MEASURING BLACK SWANS: THE IMPORTANCE OF THE HIGHER-ORDER MOMENTS OF THE EQUITY RETURNS DISTRIBUTION

Open Access
Author:
Tallman, Gregory D
Area of Honors:
Finance
Degree:
Bachelor of Science
Document Type:
Thesis
Thesis Supervisors:
  • Oleysa, Thesis Supervisor
  • Olesya Grishchenko, Thesis Supervisor
  • James Alan Miles, Honors Advisor
Keywords:
  • kurtosis
  • skewness
  • Gaussian
  • bell curve
  • distribution
  • sector
  • returns
  • Taleb
  • Black Swan
Abstract:
Nassim Nicholas Taleb introduced the notion of the Black Swan in his best-selling book, “The Black Swan: The Impact of the Highly Improbable” in 2007. A Black Swan is an event that is characterized as being extremely rare, having an extreme impact, and being explainable after the fact. Taleb points out that the predictive models used in many statistical fields do not account for the probability of these events, including the financial world. This thesis breaks down the issues with the use of a traditional Gaussian, or normal distribution and the measure of volatility with stock returns.
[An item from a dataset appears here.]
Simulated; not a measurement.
{"formula": "BaB2Se4", "space_group": "Cccm", "property": "point defect", "of": {"defect": "interstitial H"}, "method": {"name": "r²SCAN+rVV10 supercell at one k-point, searched from several starting structures in PBEsol, corrected for its size, and set against HSE06's band edges", "program": "VASP 6.6.1, with our DFT code for the band edges and the permittivity, and pydefect 0.10.1 for the correction", "known_error": "Hydrogen's levels were 0.07 eV from measured ones on average in eight semiconductors; formation energies were 0.5 eV off for Schottky and Frenkel pairs, nearly all in halides, and a like calculation of neutral oxygen vacancies was 0.8 eV off."}, "notes": ["Charges from +1 to −1 were calculated, in a supercell of 56 atoms whose images lie 11.1 Å apart. There, at one mean-value k-point, away from Γ, VASP relaxed twelve defect structures with PBEsol, and then, with r²SCAN+rVV10, the best at each charge that the defect held. A relaxation stops, often at its first step in the second functional, once it is predicted to gain under 4 meV more in the first or 8 meV in the second, and that gain is counted. One that runs out of steps may have up to 50 meV left. The size correction (after Kumagai and Oba) uses a static permittivity of 7.5 to 9.9 by axis.", "H₂ is taken as no richer than at 1000 K and 1 bar, and all else is at 0 K.", "The remaining notes are on the crystal's structure and ground state.", "The crystal lies 16 meV per atom above another structure of this formula, one built by analogy with a form of BaB₂S₄, in space group Cc.", "The gap in r²SCAN+rVV10 is typically 20 to 30% too narrow, by our tests."], "caution": "Some of these results are doubtful; see the notes after them.", "structure": {"cell": {"a": 5.542, "b": 11.079, "c": 11.089}, "sites": [["Ba", "4a", 0, 0, 0.25], ["B", "8l", 0.0002, 0.2517, 0], ["Se", "8k", 0.25, 0.25, 0.1393], ["Se", "8l", 0.2495, 0.8894, 0]], "relaxed_in": "r²SCAN+rVV10", "starting_structure": "a calculated one, made by putting other elements into a structure from the Materials Project or the Crystallography Open Database and relaxing it with the learned potential PET-OMat"}, "values": {"host_band_gap_eV": 2.54, "stable_charges": [1, 0, -1], "transition_levels": [{"charges": "+1/0", "above_valence_band_eV": 1.08, "below_conduction_band_eV": 1.46}, {"charges": "0/-1", "above_valence_band_eV": 1.17, "below_conduction_band_eV": 1.37}], "formation_energy_with_fermi_level_at_valence_band_top_eV": {"+1": 0.8, "0": 1.88, "-1": 3.05}, "formation_energy_with_fermi_level_in_mid_gap_eV": 1.78, "growth_for_these_energies": {"favours_the_defect": "most", "chemical_potentials_from_elements_at_0_K_eV": {"H": -0.71}, "in_equilibrium_with": ["H₂ gas at 1000 K and 1 bar"]}, "unpaired_electrons": {"+1": 0, "0": 1, "-1": 0}, "capture_of_a_carrier": {"charge_before": 0, "captures": "electron", "zero_phonon_line_eV": 1.37, "relaxation_energy_eV": 0.7, "mean_phonon_energy_meV": null, "huang_rhys_factor": null, "classical_barrier_to_nonradiative_capture_eV": null, "emission_peak_if_radiative_eV": null, "emission_width_at_300_K_eV": null}}, "ground_state": {"method": "r²SCAN+rVV10", "program": "our DFT code", "energy_above_hull_meV_per_atom": 16, "magnetic_order": "none"}, "notes_on_the_results": {"notes": ["Aligned by the mean electrostatic potential, HSE06's valence-band top lies 0.30 eV below r²SCAN+rVV10's, and its conduction-band bottom 0.36 eV above r²SCAN+rVV10's, whose gap is 1.87 eV with the supercell's settings. Unless it is said below, a deep level stays put while those edges move, so its depth changes by that edge's shift.", "At a charge of +1, it has 1 Se at 1.49 Å. At a charge of 0, with one unpaired electron and 47% of the atoms' spin on one Se, it has 1 B at 1.25 Å, and one Se atom has moved 0.8 Å away from it. At a charge of −1, it has 1 B at 1.19 Å, and one B atom has moved 1.0 Å towards it.", "At a charge of 0 the defect can capture an electron from the conduction-band bottom, which frees 1.37 eV. The atoms then rearrange, by 10.2 amu^½ Å in mass-weighted distance, and give 0.70 eV to phonons, so the emission peaks at 0.68 eV. Of that relaxation, 0.13 eV is the correction for the cell's size, mostly for the ions' polarisation beyond it. The motion and its forces are only those within the cell. An atom moves by 1.5 Å or more, so that distance is too long if a like site lies nearer. By the forces that set off that motion, the phonons' mean energy is 115 meV, and so the Huang–Rhys factor is 6.0. That makes the band 0.67 eV wide at half its height in the cold, and 0.68 eV at 300 K. The two states' parabolas cross 0.16 eV up, which is the classical barrier to capture without light. Any error in HSE06's gap passes into these energies. One pair of parabolas doesn't describe so long a move, so the phonons' energy, the Huang–Rhys factor and the barrier can't be trusted. By these energies so much of what the capture frees goes to phonons that it would hardly give light, so its peak and width are only for information. In our tests in GaN, this method's emission peaks were 0.15 to 0.9 eV too low.", "The charge 0 is stable by only 0.04 eV, which is within this method's error, so it may not be stable at all. Only its likeliest places were calculated, so a lower one may have been missed. Only the nearest neighbours are listed, so longer bonds may be left out. HSE06 often makes so wide a gap too narrow, by a few tenths of an eV or, in the widest, by over 2 eV, so levels may lie further from one edge or both than is given, and one just inside the true gap may be missed. The edges' error also passes into the formation energies of charged states, and of those with a shallow or localised carrier."]}, "run_times": {"this_property": ["Our DFT code, r²SCAN single point, 2 runs (14 atoms): 9 s (24 k-points) and 20 s (144 k-points) on 4 vCPUs (AMD EPYC).", "Our DFT code, r²SCAN single point with band energies (14 atoms, 24 k-points, bands at 56 k-points): 12 s on 16 vCPUs (AMD EPYC).", "Our DFT code, r²SCAN single point with band energies, 2 runs (14 atoms): 12 s (81 k-points, bands at 4 k-points) and 13 s (24 k-points, bands at 8 k-points) on 4 vCPUs.", "Our DFT code, HSE06 single point with band energies (14 atoms, 24 k-points, bands at 1 k-point): 96 s on 16 vCPUs (Intel Xeon).", "Our DFT code, r²SCAN DFPT Γ-point phonons, permittivity and Born charges with their ground state (14 atoms, 48 k-points, further k-points of its own for the field's response): 2.6 min on 16 vCPUs (Intel Xeon).", "pydefect, finite-size charge corrections, 14 runs: 2 to 3 s each on 4 vCPUs (AMD EPYC), summing to 30 s.", "Its runs, timed or not, include those on the perfect crystal, and any on an element, but not those behind its hull of competing phases."]}}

Using the third and fourth moments of a distribution, skewness and kurtosis respectively, I compute market and 9 sectors’ daily and monthly returns over the sample period from 1990-2009. Using Fisher’s cumulant test for normality, I investigate whether sectors follow the patterns of a normal distribution. I find that there is little evidence that all stock returns are negatively skewed, while I find substantial kurtosis across all sectors.